Metropolitan News-Enterprise

 

Wednesday, April 23, 2008

 

Page 3

 

C.A. Rules Support Formula Inapplicable When Child Goes to College

 

By STEVEN M. ELLIS, Staff Writer

 

California’s statutory guidelines for calculating child support do not apply to a support obligation extending beyond the age of majority if the child has left for college, this district’s Court of Appeal ruled yesterday.

Reversing the decision of Los Angeles Superior Court Commissioner Marshall Rieger, Div. Three held that application of the formula to calculate support “would be unjust or inappropriate” where a child who has become a competent adult leaves for college because neither parent retains “primary physical responsibility” for the child—a key component of the formula.

The matter arose after Oscar L. Edwards agreed in a marital settlement agreement to pay his ex-wife, Sharon R. Edwards, $200 per month in child support for their son, Oscar Edwards Jr., until the child married, died, became self-supporting, emancipated, reached the age of 25, or completed four years of college. The agreement also provided that the parties would equally share in the entire cost of books, tuition, incidental fees, and living expenses for Oscar Edwards Jr. if he attended college, and that this obligation would similarly end when he completed four years or college or reached age 25.

The pair had separated in 1986, two years after their son’s birth, and in 1990 the trial court entered a stipulated judgment of dissolution ordering Oscar Edwards to pay the monthly $200 amount. The amount was reset to $400 per month in 1998 pursuant to a stipulated order, and then increased again to $700 the next year after a contested hearing.

In 2003, Oscar Edwards moved to end the support, arguing that the obligation had terminated by operation of law when his son turned 18 and graduated from high school.
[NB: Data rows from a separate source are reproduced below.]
First-principles data

Formula & Case & Functional & Remark & Free energy of the Si–O bond-forming transition state TS1 relative to the isolated reactants at 25 °C [kJ mol⁻¹] \\
\hline
Si-O bond cleavage in SiF$_{3}$-OH by H$_{3}$PO$_{4}$ in aqueous solution & 3 further explicit waters, etchant at 1 mol/L, associative path & ωB97M-V/SMD//B3LYP-D4 & this method missed its lab check; the vibrations don't confirm a saddle & 26.3 \\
First-principles data

Crystal & Space group & System & Functional & Remark & Result & expt. \\
\hline
1T-SnSe$_2$ & - & Lu on the Sn site, 1 in every 9 substituted & HSE06+D3(BJ) & - & theoretical max. energy gap near E$_F$ 0.970 eV; theoretical energy of the lowest unoccupied state relative to the highest occupied state 0.000 eV & undoped SnSe2 (P-3m1): band gap = 1.05 eV (approximate value) \\
Cd3Hg4Te7 & Cm & Ag substituting for Hg (site 2 of 4), 1 in 8 & HSE06 & - & theoretical max. energy gap near E$_F$ 0.451 eV; theoretical energy of the lowest unoccupied state relative to the highest occupied state 0.000 eV & - \\
Li$_2$RhO$_2$F & P-3m1, No. 164 & neutral Rh vacancy defect, cell size N$_{atoms}$ = 54 & HSE06 & - & theoretical max. energy gap near E$_F$ 2.133 eV; theoretical energy of the lowest unoccupied state relative to the highest occupied state 1.026 eV; total spin magnetic moment of the cell 3 Bohr magnetons; largest local spin magnetic moment μ$_{spin}$ 0.262 Bohr magnetons & - \\
Bi$_2$Sb$_4$Se$_3$Te$_6$ & P1, No. 1 & S on the Se site (next to 1 Bi and 5 Sb), 1 in every 6 substituted & M06-SX & - & theoretical max. energy gap near E$_F$ 0.702 eV; theoretical energy of the lowest unoccupied state relative to the highest occupied state 0.702 eV & - \\
Ca$_2$SnO$_4$ & Pbam, No. 55 & Hf on the Sn site, 1 in every 4 substituted & LDA & - & theoretical max. energy gap near E$_F$ 2.737 eV; theoretical energy of the lowest unoccupied state relative to the highest occupied state 2.737 eV & undoped Ca2SnO4 (Pbam): band gap = 5.05 eV \\
ordered W$_{0.8}$Mo$_{0.2}$S$_{1.2}$Te$_{0.8}$ & - & 2D sheet & HISS & - & theoretical max. energy gap near E$_F$ 1.924 eV; theoretical energy of the lowest unoccupied state relative to the highest occupied state 1.924 eV & - \\
ordered Cd$_{0.8}$Hg$_{0.2}$S$_{0.8}$Se$_{0.2}$ & P1, No. 1 & - & GW (G₀W₀@r2SCAN) & - & theoretical max. energy gap near E$_F$ 1.258 eV; theoretical energy of the lowest unoccupied state relative to the highest occupied state 1.258 eV & - \\
AgInTe$_2$ & I-42d, No. 122 & - & r2SCAN & - & theoretical max. energy gap near E$_F$ 0.531 eV; theoretical energy of the lowest unoccupied state relative to the highest occupied state 0.531 eV & band gap = 0.99 eV (300 K, indirect, absorption) \\
Li$_4$CuBr$_5$ & R3m, No. 160 & Cl on the Br site (site 3 of 5), 1 in every 15 substituted & HSE03 & - & theoretical max. energy gap near E$_F$ 3.139 eV; theoretical energy of the lowest unoccupied state relative to the highest occupied state 3.139 eV & - \\
FrAg$_3$S$_2$ & P-3m1, No. 164 & P on the S site, 1 in every 12 substituted & HSE06 & doubtful: a hybrid seldom loses a moment, so this one has probably kept a false state from its start & theoretical max. energy gap near E$_F$ 2.623 eV; theoretical energy of the lowest unoccupied state relative to the highest occupied state 0.000 eV; total spin magnetic moment of the cell 0.000 Bohr magnetons; largest local spin magnetic moment μ$_{spin}$ 0.000 Bohr magnetons & - \\
K$_4$HClBr$_2$ & P2/m, No. 10 & neutral Cu in an interstitial position, cell size N$_{atoms}$ = 32 & HSE06 & - & theoretical max. energy gap near E$_F$ 1.870 eV; theoretical energy of the lowest unoccupied state relative to the highest occupied state 1.870 eV; total spin magnetic moment of the cell 1 Bohr magnetons; largest local spin magnetic moment μ$_{spin}$ 0.091 Bohr magnetons & - \\
Cu$_3$VSe$_2$Te$_2$ & Cmm2, No. 35 & neutral vanadium antisite on the Te site, cell size N$_{atoms}$ = 32 & HSE06 & - & theoretical max. energy gap near E$_F$ 0.833 eV; theoretical energy of the lowest unoccupied state relative to the highest occupied state 0.833 eV; total spin magnetic moment of the cell 5 Bohr magnetons; largest local spin magnetic moment μ$_{spin}$ 3.147 Bohr magnetons & - \\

At the r²SCAN+rVV10 level, RbGeClF2 [P21/m] shows a Cl 3p orbital occupancy per atom of 5.5, a normalized first moment of the occupied Cl 3p projected density of states about the VBM of -2.33 eV, a F 2p orbital occupancy per atom of 5.6 and a normalized first moment of the occupied F 2p projected density of states about the VBM of -4.16 eV.
According to r²SCAN+U, CuCrAsO6 [P4_2nm] has an As 4p orbital occupancy per atom of 1.1, a normalized first moment of the occupied As 4p projected density of states about the VBM of -6.41 eV, an O 2p orbital occupancy per atom of 4.9 and a normalized first moment of the occupied O 2p projected density of states about the VBM of -3.58 eV.
At the DFT-r2SCAN level, Y2Ga2Ge [C2/m] shows a Ge 4s orbital occupancy per atom of 1.2, a centre of gravity of the occupied Ge 4s states with respect to the Fermi energy of -9.34 eV, a Ge 4p orbital occupancy per atom of 2.9 and a centre of gravity of the occupied Ge 4p states with respect to the Fermi energy of -3.34 eV.
At the DFT-r2SCAN level, Y5In3 [I4/mcm] shows an Y 4d orbital occupancy per atom of 1.9, a centre of gravity of the occupied Y 4d states with respect to the Fermi energy of -1.38 eV, an In 5s orbital occupancy per atom of 1.2, a centre of gravity of the occupied In 5s states with respect to the Fermi energy of -5.54 eV, an In 5p orbital occupancy per atom of 2.6 and a centre of gravity of the occupied In 5p states with respect to the Fermi energy of -1.49 eV.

First-principles data

DFT-PBE run on ordered Sn0.5Si0.25Ge0.25O2 [Pm] finished: mean interatomic distance between silicon and its 6 nearest neighbouring atoms = 1.862 angstrom, mean interatomic distance between germanium and its 6 nearest neighbouring atoms = 1.942 angstrom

DFT results

Formula	Symmetry	System	Functional	Remark	Result
CIn₂S	R3m	-	DFT-PBE	-	elastic constant C44 19.74 GPa
SiSn	Ama2	Al substituting for Si (3-fold site), 1 in 16	DFT-PBE	doubtful: it includes the strain energy of another functional's geometry	substitution energy -0.35 eV
Ta2W2Mo	Cm	(010) surface, 4.5 Å film	r2SCAN+rVV10	doubtful: it includes the strain energy of another functional's geometry	surface energy 3.36 J/m2
GeRh₂Si	Pmn2₁	-	PET-OMat-S (machine-learned potential)	without LO-TO splitting	highest zone-center phonon frequency 357 cm-1
HfIrSi₂ (100)	Pmn2₁	8.1 Å film	DFT-PBE	-	density of states within about 0.2 eV of the Fermi level 0.443 states/eV per atom
AlN₂Sc (110)	P4/mmm	8.7 Å film	DFT-HSE06	-	calculated band gap 2.46 eV
Se₄TiZr	P2/m	-	vdW-DF-cx	-	calculated band gap 0.00 eV
tuite (Ca₃O₈P₂)	-	-	DFT-PBE	doubtful	mean electron effective mass 1.45 m_e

Calculated properties

Within PET-OMat-S (machine-learned potential), Ca2La4CoNi3 in Cm (biaxially strained by +1% in the (001) plane) is found to have a strain energy E_s of 0.969 meV per atom and an average in-plane stress (tensile positive) of 0.576 GPa.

Formula  Symmetry  Theory  Result
Cr₂AlTl₂S₆  C2/m, no. 12  DFT-r2SCAN  minimum aluminum–sulfur bond distance d_min 2.40 Å; minimum chromium–sulfur bond distance d_min 2.40 Å; minimum thallium–sulfur bond distance d_min 3.08 Å
SnSr₂SbS₅  Cmc2₁, no. 36  r2SCAN+rVV10  minimum tin–sulfur bond distance d_min 2.43 Å; minimum antimony–sulfur bond distance d_min 2.46 Å; minimum strontium–sulfur bond distance d_min 3.00 Å
PtPd₅Hf₂  Pbam, no. 55  DFT-r2SCAN  minimum hafnium–platinum bond distance d_min 2.80 Å; nearest-neighbour spacing d(Pd–Pd) 2.81 Å
GaZn₃Pt₄Ca₂  P4̄m2, no. 115  DFT-r2SCAN  minimum platinum–zinc bond distance d_min 2.47 Å; minimum platinum–gallium bond distance d_min 2.52 Å; minimum calcium–zinc bond distance d_min 3.16 Å
Au₆Ag₂Sb  C2/m, no. 12  DFT-r2SCAN  nearest-neighbour spacing d(Au–Au) 2.73 Å; nearest-neighbour spacing d(Ag–Ag) 2.77 Å; minimum silver–antimony bond distance d_min 2.89 Å
AlCa₃Si₃  C2/m, no. 12  DFT-r2SCAN  nearest-neighbour spacing d(Si–Si) 2.44 Å; minimum aluminum–silicon bond distance d_min 2.51 Å; minimum calcium–silicon bond distance d_min 2.91 Å
Co₈Fe  I4/mmm, no. 139  DFT-r2SCAN  nearest-neighbour spacing d(Co–Co) 2.44 Å; minimum iron–cobalt bond distance d_min 2.51 Å
Rh₅RuTa₆  Immm, no. 71  DFT-r2SCAN  minimum tantalum–rhodium bond distance d_min 2.75 Å; minimum tantalum–ruthenium bond distance d_min 2.75 Å
PdMnLi₃O₆  C2, no. 5  DFT-r2SCAN  minimum manganese–oxygen bond distance d_min 1.88 Å; minimum palladium–oxygen bond distance d_min 1.97 Å; minimum lithium–oxygen bond distance d_min 2.04 Å
BiSn₂Rb₂As  P3m1, no. 156  r2SCAN+rVV10  minimum tin–arsenic bond distance d_min 2.80 Å; minimum tin–bismuth bond distance d_min 2.93 Å; minimum rubidium–arsenic bond distance d_min 3.45 Å; minimum rubidium–bismuth bond distance d_min 3.67 Å
AlZn₄Ag₃La₂  P4̄m2, no. 115  DFT-r2SCAN  minimum silver–zinc bond distance d_min 2.59 Å; minimum zinc–aluminum bond distance d_min 2.61 Å; minimum lanthanum–zinc bond distance d_min 3.32 Å
ThPuH5  P4/mmm  DFT-r2SCAN  minimum thorium–hydrogen bond distance d_min 2.32 Å; nearest-neighbour spacing d(H–H) 2.38 Å; minimum plutonium–hydrogen bond distance d_min 2.38 Å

Simulation summary

compound & space group & method & VRH shear modulus G [GPa] & VRH Young's modulus [GPa] & polycrystalline Poisson's ratio ν (Hill average) & isotropic aggregate V_P [km s⁻¹] & polycrystalline shear wave velocity [km s⁻¹] & elastic Debye temperature θ_D [K] \\
\hline
orthorhombic Co1 Fe2 Mn1 & Pmmm, #47 & MEAM (force field) & 72.04 & 191.3 & 0.328 & 5.904 & 2.987 & 440.4 \\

However, the trial court denied the motion, ruling that there had been no change in the terms of the support order to terminate it prior to Oscar Edwards Jr. reaching 25.

The father appealed, but the Court of Appeal affirmed, ruling he was estopped to challenge the validity of the judgment ordering support until his son became 25 given that Edwards had stipulated to such payments in the first instance.

Meanwhile, after the trial court had denied his motion for termination, Oscar Edwards filed a second motion to modify the obligation based on a change of circumstances,. He alleged that his income had dropped by over 50 percent, that he had two minor children with his current spouse, and that his son was attending a state university in Northern California on a full financial aid package and was no longer in the custody of either parent.

Applying the statutory guideline formula for calculating child support set forth in Family Code Sec. 4055, Rieger ordered the obligation modified to $432 per month.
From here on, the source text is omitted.